··· Quoted passage ···

Change release schedule 4.2 and schedule for 4.3

Chani chanika at gmail.com
Wed Sep 10 00:34:10 BST 2008


On Tue, Sep 9, 2008 at 2:10 PM, Pau Garcia i Quiles
<pgquiles at elpauer.org> wrote:
> Quoting Chani <chanika at gmail.com>:
>
>> if it was "always summer in trunk", features would not be allowed in
>> until they're already reasonably stable. people could develop in a
>> branch (requiring a VCS that does cheap branches, ideally local
>> branches because nobody wants to see my "this is a mess, let's try
>> again next week" commits) and stabilise as they go, not having to
>> worry about a feature-freeze deadline.
>
> If with "local branches" you mean "a branch located in my PC (i. e. private
> branch) instead of KDE's DVCS repository", I disagree.
>
> In fact, I do want to see your "this is a mess, let's try again next week"
> commits.
>
> Why?

···

About this task:
In the email about the release schedule above, what kind of VCS is said to be required for people to develop in a branch? Please answer in one sentence.

··· Given information ···

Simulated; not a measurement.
{"material": "amorphous Be₀.₇Hf₀.₃O₁.₃ on GaN", "family": "amorphous insulators on GaN and silicon carbide", "design": {"channel": "GaN", "host": "Be", "guest": "Hf", "share": 0.3, "nitrogen": 0}, "what": "one periodic stack of amorphous Be₀.₇Hf₀.₃O₁.₃ and GaN(0001), with two interfaces", "formula": "Be40Ga120Hf17H18N120O83", "method": "Quenched from the melt with the learned potential PET-MAD, and partly relaxed in r²SCAN with the channel's inner planes held. The barriers use this stack's line-up, HSE06 edges for the channel, and dielectric-dependent PBE0 edges for the vibrating glass. The channel is two mirrored halves, whose backs are capped with hydrogen and face each other across a gap.", "check_against_measurements": {"summary": "Barriers for holes were compared with 18 photoemission values from three groups, mostly of simple oxides on GaN. A change of insulator within one group's values was 0.63 eV off, against 1.03 eV for predicting no change, but among the metal oxides alone it was hardly better than predicting no change. Barriers for electrons failed the same check (1.6 eV off, no better than no change), and oxynitrides, the interface's own dipole and the other properties are unchecked.", "properties": {"barrier for holes": {"bar": "missed, with an error in a change of 0.63 eV, where 0.5 was allowed and predicting no change gives 1.03", "least_change_taken_as_resolved": "0.65 eV"}}, "failed": {"barrier for electrons": "an error in a change of 1.63 eV, against a bar of 0.50 and 1.60 for predicting no change"}}, "known_limit": "Against 12 measured cases on GaN and SiC, ten of this method's conduction edges were within about 0.8 eV, as often high as low. MgO's was about 3 eV too low, and that of an oxide of Al and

···

Result:
It requires a VCS that does cheap branches, ideally local branches.